My Best Friend’s Honeymoon is somehow the first book I’ve read by Meryl Wilsner. I enjoyed it a lot and now I get to go read their backlist. I listened to an advance copy narrated by Blair Baker and Emily Shaw. I thought they did a great job bringing the book to life.
Elsie’s fiancé, Derek, plans and schedules the wedding that Elsie has said she’s too busy and overwhelmed to plan. When he shows Elsie the venue and lets her know they are getting married next week, Elsie realizes she doesn’t want to get married. She hadn’t planned the wedding because she didn’t know what she wanted. They break up and Derek suggests Elsie take the prepaid, non refundable honeymoon with her best friend, Ginny, who is nonbinary. Elsie and Ginny have been friends since junior high school. They are each other’s person and Derek has always supported that. Ginny tells Elsie that she needs to practice speaking up for herself and that she can have anything she wants as long as she asks for it.
Side note about Derek – he is a sweetheart and doesn’t really do anything terribly wrong, he’s just not the person that Elsie wants to be partnered with. He is the easy option that Elsie has settled for. At some point in the future, he will meet someone who values him and have a wonderful life. I love a romance with an ex who is a good person but not the right person.
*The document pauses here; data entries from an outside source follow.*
DFT results

formula, theory, NN S–S separation [Å], d_NN(Fe–S) [Å]
orthorhombic iron disulfide, r2SCAN, 2.22, 2.23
Simulation summary

Task: estimate the r2SCAN+rVV10 result for the (001) surface of CsNaF2 (Pnma).
Answer: γ_surf 0.32 J/m2

Q: What does r2SCAN+rVV10 give for Cl29Hf24Rb5 (C2/m, No. 12)?
A: The ΔHf is -1.62 eV atom⁻¹.

Q: What does r²SCAN give for RbF·H2O (Pmma)?
A: The cell volume per atom is 14.6 Å3/atom.

Q: What does r2SCAN+rVV10 give for F2O4SnTe (P21, No. 4) (without spin polarization)?
A: The calculated energy gap is 2.07 eV.

Task: estimate the G0W0 with the Bethe-Salpeter equation (from r2SCAN) result for Ca3CdO4 (Pm-3m, No. 221).
Answer: G0W0-BSE energy of the first direct exciton 3.73 eV and calculated exciton binding energy Eb accounted for in the optical band gap 0.21 eV

Q: What does r2SCAN+rVV10 give for PbSiO3 (C2/c)?
A: The magnetization M is 0.00 μB/atom.

Q: What does r2SCANh give for Zn16SnSi15N32 (P1)?
A: The calculated band gap with SOC is 4.40 eV, the volumetric mass density is 5.07 g/cc and the energy above the convex hull of competing phases is 12 meV atom⁻¹.

Q: What does r²SCAN give for GeSc2Se(10-17) surface (R-3m, No. 166)?
A: The γ_surf is 0.92 J/m2.

Q: What does HSE06 give for α-tellurium dioxide?
A: The min[E_CB2(k) − E_CB1(k)] for k near the CBM (HSE06, up to 5 eV) is 0.42 eV.

Q: What does r2SCAN+rVV10 give for Si2SrTe6Y (R3, No. 146)?
A: The ΔHf is -0.79 eV atom⁻¹.

Task: estimate the learned potential, on a structure that it relaxed and DFT didn't result for Al4GaGeRu4(100) surface (Pmma, No. 51).
Answer: MLIP adsorption energy of H (MLIP-relaxed structure, no DFT relaxation) -0.64 eV, CO adsorption energy E_ads by machine-learned force field (MLFF-optimised geometry, not re-optimised with DFT) -2.13 eV and adsorption energy difference (H minus CO) from a machine-learning interatomic potential at its own optimized geometry without DFT reoptimization 1.49 eV

Task: estimate the r²SCAN result for Ge6In14S28Se (P-1, No. 2).
Answer: ΔHf -0.53 eV atom⁻¹

Q: What does r2SCAN+rVV10 give for AgCuIn2Te4(110) surface (I-42m, No. 121) (remark: may be polar)?
A: The γ_surf is 0.54 J/m2.

Task: estimate the r²SCAN result for CuPt(331) surface (Fd-3m, No. 227).
Answer: γ_surf 1.88 J/m2

Task: estimate the r²SCAN result for C4N2O2Zr7 (P-3m1, No. 164).
Answer: cell volume per atom 13.2 Å3/atom

Task: estimate the the study of a defect (r2SCAN+rVV10, against HSE06's band edges) result for a Sb atom occupying a Te lattice site (Sb(Te)) in LiNaTe (Pnma, No. 62).
Answer: E_f(defect) at EF = (EV + EC)/2 for the most favorable chemical potentials 0.28 eV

According to r2SCAN+rVV10, a surface Ir atom (bonded to 9 Ir, and to C of the adsorbate; 1.2 Å below the adsorbate-free surface's top heavy atom; one of 2 alike) beside reacted Mo(CO)6 (split into C5MoO5 (on Ir and O) and CO (on Ir)) on 0.25 ML O(fcc)/Ir(111)-(2×2) (coverage 0.98 per nm²) (remark: other products may be lower) has a shortest bond length Ir-Ir of 2.67 Å, a longest bond length Ir-Ir of 2.75 Å and a bond length Ir-C (to the adsorbate) of 2.00 Å.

Computed values

1. Al3P2Sb(100) surface in Imm2, 12.1-Å-thick slab: optB86b-vdW CBM depth below vacuum 4.45 eV
2. Rh2PtAl in I-4m2, germanium substituting for aluminum (Ge_Al), 1/8 substitution: r²SCAN DOS near E_F (about ±0.4 eV) 0.977 states/eV per atom
3. NdIrP in I41md: TM average volume per atom 19.3 Å3/atom
4. SrTcO3 in C2/m: SOGGA calculated E_g^dir 0.406 eV
5. CoTeS in P3m1, two-dimensional crystal, 4-layer: rMS-RPBEl (remark: doubtful) work function φ 4.45 eV
6. Mn3Ir(111) surface in Pm-3m, 8.2-Å-thick slab: HISS (remark: doubtful: the run may have ended in a false, metastable or unconverged electronic or spin state) net magnetic moment μ 1.46 μ_B/atom
7. Ta8Nb2C7S in Cm, near pair: HISS (remark: doubtful: it includes the strain energy of another functional's geometry) E_int of the pair (< 0 for attraction) -0.638 eV
8. Pd8SnAs2 in P-1, (100) surface, 8.9 Å film: rev-vdW-DF2 DOS near E_F (about ±0.2 eV) 0.449 states/eV per atom
9. Mg3VRh4 in P4/mmm: SCAN+rVV10 DOS near E_F (about ±0.2 eV) 0.576 states/eV per atom, spin polarization near the Fermi level 27.67 %, highest spin moment of any atom 0.297 Bohr magnetons
10. ScBiTe3 in R3m, two-dimensional crystal, 2-layer: HSE06+D3 cleavage energy 0.40 J m-2
11. La2Pd6B in R-3m: SevenNet-0 (machine-learned potential) (remark: doubtful: it relaxed to a cell whose proportions differ from the given one's by over 8%) heat of formation -0.76 eV atom⁻¹
12. MgInBi in F-43m: HSEsol (remark: doubtful: the gap is so narrow that the bands may be crossed or inverted) calculated band gap 0.02 eV
13. La3AlN in R-3m, oxygen substituting for nitrogen (O_N), 1/7 substitution: r²SCAN substitutional energy -3.08 eV
14. MgYPdAu in F-43m, (110) surface, 9.6 Å film: rMS-RPBEl (remark: doubtful: it includes the strain energy of another functional's geometry) surface energy per unit area 0.96 J m-2
15. K2PtI4 in P4/mmm: MACE-MPA-0+D3(BJ) (machine-learned potential) C44 6.92 GPa, highest zone-center phonon frequency of the computed cell 184.7 cm^-1, Poisson's ratio (Hill) 0.236, longitudinal sound speed in the polycrystalline material 2.102 km/s, transverse sound velocity v_t of the polycrystalline aggregate 1.235 km/s, Debye temperature Θ_D from the average sound velocity 117.7 K
16. CaAg2GaS4 in I-42m: r²SCAN cell parameter a 6.863 Å, length of lattice vector c 7.099 Å, calculated density 4.508 g/cm³, ⟨d_NN⟩ 2.421 Å, shortest nearest-neighbor distance 2.287 Å
17. Ti3CoAl8 in P2/m, neutral titanium vacancy (V_Ti) (next to 12 Al), cell size N_atoms = 24: r²SCAN DOS near E_F (about ±0.4 eV) 0.521 states/eV per atom
18. V4W5 in I4/mmm: HSE calculated band gap 0.00 eV
19. chalcopyrite ZnGeAs2, bismuth substituting for arsenic (Bi_As), 1/16 substitution: GGA-PBEsol calculated HOMO-LUMO gap 0.000 eV
20. Hf3S4Te2 in P3m1, niobium substituting for hafnium (Nb_Hf) (site 2 of 3), 1/12 substitution: EV93 DOS near E_F (about ±0.4 eV) 0.279 states/eV per atom
21. Mg8In3(110) surface in C2/m, 8.1-Å-thick slab: HSE work function φ 3.41 eV
22. MnFe2Ni3 in C2/m, (100) surface, 14.9 Å film: r2SCAN+rVV10 DOS near E_F (about ±0.2 eV) 0.862 states/eV per atom, spin polarization near the Fermi level -64.35 %, highest spin moment of any atom 3.675 Bohr magnetons
23. CoPd2(001) surface in C2/m, 17.8-Å-thick slab: r²SCAN work function φ 4.71 eV
24. MnRh2Ga in Fm-3m, (110) surface, 10.6 Å film: HSE (remark: doubtful: it includes the strain energy of another functional's geometry) surface energy per unit area 1.87 J m-2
{"formula": "bare TiN(100)", "case": "reaction MoOCl4 → MoOCl3* + Cl* at a full inhibitor layer of acetylacetone (enol) (bound by Hacac → C5H7O2* + ½ H2; 3.4 per nm²), less one molecule per cell,, 1.78 nm² cell, gas at 10 Pa", "xc": "transition-state theory on rev-vdW-DF2//r2SCAN+rVV10", "remark": "not checked against measurements; from a constrained structure, not a true saddle; its electronic state is in doubt; with estimated vibrations", "decadic logarithm of the rate coefficient in s⁻¹ for reaction out of the adsorbed state at 400 °C": 11.9, "log kb (base 10, backward reaction, s⁻¹) at 400 °C": 12.7, "log10 of forward reaction events per site per second at 400 °C, disregarding the reverse reaction": 4.1}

Calculated properties

HSE06 with spin-orbit coupling where it matters, at 300 K run on Nb2Se9 in P-1 finished: electron density-of-states effective mass (HSE06) = 2.68 m_0
HSE06 with spin-orbit coupling where it matters, at 300 K run on Cd5Te4S in R3m, carriers: both finished: electron density-of-states effective mass (HSE06) = 0.13 m_0, density of states effective mass of holes calculated with the HSE06 hybrid functional = 0.50 m_0
HSE06 with spin-orbit coupling where it matters, at 300 K run on AlMnSi in I4mm finished: electron density-of-states effective mass (HSE06) = 2.02 m_0
HSE06 with spin-orbit coupling where it matters, at 300 K run on silicon monophosphide (SiP) in P-3m1 finished: electron density-of-states effective mass (HSE06) = 1.07 m_0
DFT-HSE06 run on 2H-tin(IV) sulfide in P-3m1 finished: electron density-of-states effective mass (HSE06) = 1.74 m_0, HSE06 Fermi surface complexity factor for electrons = 7.4, HSE06 electron effective mass along the lightest direction = 0.36 m_0, largest principal electron effective mass (HSE06) = 1.00 m_0, assured n-type complexity factor calculated with the HSE06 hybrid functional = 7.4, assured HSE06 electron DOS effective mass = 1.74 m_0
DFT-HSE06 run on Sr6HoScB6O18 in R-3 (remark: without spin-orbit coupling) finished: electron density-of-states effective mass (HSE06) = 0.90 m_0, HSE06 Fermi surface complexity factor for electrons = 0.8, HSE06 electron effective mass along the lightest direction = 0.96 m_0, largest principal electron effective mass (HSE06) = 1.16 m_0, smallest HSE06-calculated vertical energy difference between the electron band and the next band near the CB edge = 0.03 eV, assured n-type complexity factor calculated with the HSE06 hybrid functional = 0.8
HSE06 with spin-orbit coupling where it matters, at 300 K run on AlSi4C4N in Pmn21 finished: electron density-of-states effective mass (HSE06) = 0.60 m_0
HSE06 with spin-orbit coupling where it matters, at 300 K run on In2TeS5 in Pnma, carriers: electrons finished: electron density-of-states effective mass (HSE06) = 1.29 m_0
* Sn₃Te₄ in R3̄m, no. 166: r2SCAN+rVV10 (remark: without scattering by electrons; metallic, and in good metals electrons carry most of the heat; the lattice part leaves out scattering by electrons, so may be too high) lattice thermal conductivity along the c axis at 300 K (BTE, r2SCAN) 0.50 W/m·K, highest directional κ_L at 300 K (r2SCAN+vdW) 2.2 W/m·K
* In₅As₃S₃ in Cm, no. 8, temperature: 300: DFT-r2SCAN lattice thermal conductivity along the c axis at 300 K (BTE, r2SCAN) 7.28 W/m·K
* ZnBe₃Te₄ in I4̄2m, no. 121, temperature: 300: DFT-r2SCAN lattice thermal conductivity along the c axis at 300 K (BTE, r2SCAN) 20.23 W/m·K
* ordered Mg₀.₇₅Zn₀.₂₅Te in I4̄2m, no. 121, temperature: 300: DFT-r2SCAN lattice thermal conductivity along the c axis at 300 K (BTE, r2SCAN) 11.94 W/m·K
* CdTe in R3m, no. 160, temperature: 300: DFT-r2SCAN lattice thermal conductivity along the c axis at 300 K (BTE, r2SCAN) 4.49 W/m·K; vs measured: CdTe (sphalerite, F-43m): thermal conductivity = 5.85 W/(m K) (300 K)
* CdSiP₂ chalcopyrite, temperature: 300, grain: 1: DFT-r2SCAN lattice thermal conductivity along the c axis at 300 K (BTE, r2SCAN) 12.22 W/m·K; vs measured: thermal conductivity = 13.6 W/(m K) (295 K)
* Cd4Te2SeS in I-4, temperature: 300: r2SCAN+rVV10 lattice thermal conductivity along the c axis at 300 K (BTE, r2SCAN) 3.70 W/m·K
* BiScS₃ in Pnma, no. 62, temperature: 300: r2SCAN+rVV10 lattice thermal conductivity along the c axis at 300 K (BTE, r2SCAN) 1.35 W/m·K
* ordered CdTe₀.₈S₀.₂ in I4̄, no. 82, temperature: 300: r2SCAN+rVV10 lattice thermal conductivity along the c axis at 300 K (BTE, r2SCAN) 3.15 W/m·K
* MgZn2S3 in Cc, temperature: 300: DFT-r2SCAN lattice thermal conductivity along the c axis at 300 K (BTE, r2SCAN) 15.16 W/m·K, κ_L(isotopically pure)/κ_L(natural) − 1 (r2SCAN, 300 K) 2.71 %
* MgZrO₃ in R3̄, no. 148, temperature: 300: DFT-r2SCAN lattice thermal conductivity along the c axis at 300 K (BTE, r2SCAN) 9.25 W/m·K
* MgHg₂Te₃ in Imm2, no. 44, temperature: 300: r2SCAN+rVV10 lattice thermal conductivity along the c axis at 300 K (BTE, r2SCAN) 0.65 W/m·K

First-principles data

Task: estimate the DFT-HSE06 result for C14H32B2CoO18 in P-1.
Answer: computed energy gap 3.93 eV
Calculated properties

Q: What does r2SCAN meta-GGA give for tetragonal BaLa₃Ag₄ (P4/mmm)?
A: The unscreened plasma energy of free electrons is 4.40 eV, the lowest plasmon is 10.06 eV, the plasmonic quality −ε1/ε2 at 633 nm is 0.06, the sunlight absorbed by an opaque piece is 43 %, the daylight through a 10 nm film is 39 % and the width of hyperbolic range is 0.00 eV.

There is a lot of sex in this book. Ginny and Elsie have freed themselves from the constraints of their normal lives and are cocooned in a private, queer friendly bungalow. As Elsie gets braver in asking for what she wants, the sex gets more intense. Every sex scene in this book is essential to the characters and story. Elsie is asking for what she wants from Ginny for the first time with no fear of judgement from others. Ginny is able to indulge her sexual self with Elsie for the first time. Part of the sexual exploration is testing what works for the two of them as lovers, and also exploring a facet of Ginny’s nonbinary selfhood. Elsie is protective of Ginny’s identity so she asks questions about what language to use about Ginny’s body. The two of them get very vulnerable with each other very quickly, and this vulnerability fuels Elsie’s freak out that leads to the third act break up. The sex is essential to the plot and the characters.
Personally, I’ve had some physical issues going on for a while that made some of the sex they have unappealing to me personally. As I realized they were going in that direction, my body tensed unpleasantly and I hit the advance button until they were past those particular scenes. That was me protecting myself. It doesn’t mean those scenes don’t belong, shouldn’t have been written, or that the author is a bad person. It just means that I fast forwarded through them and got on with the book. To recap: there is a lot of sex in the book, it is all important to the story, I didn’t want some of it in my ears, so I fast forwarded and kept going.
Meryl Wilsner did such a great job of sowing the seeds of both the break up and the reconciliation into the whole story. Elsie and Ginny both need to do some growing up. Elsie still needs to learn to speak up for herself with her family and figure out who she can be separate from Ginny. Ginny needs to figure out what they want from their life that’s not centered around Elsie. The part of the book where they are giving each other space is as important as the sex. I thought the story was so well crafted.
My Best Friend’s Honeymoon is out at the end of April but I’m choosing to review it now as part of the Trans Rights Readathon. Meryl Wilsner is out as a nonbinary author who writes romances about loving women. In the last few years as I’ve consciously read books by trans and nonbinary writers, I’ve deepened and strengthened my understanding of identity, selfhood, and bodily autonomy. So much of my understanding of myself has come from the identity and gender roles I was assigned at birth. I am a cis woman, but my understanding of what that means to me is more authentic for having to consider how other people have experienced their bodies and identities differently. I’ve read some truly excellent books that I might not have found if someone hadn’t pointed out that my reading was pretty narrow. The personal growth is the cherry on top.
I received this as an advance listener copy from Macmillan Audio and NetGalley. My opinions are my own, freely and honestly given.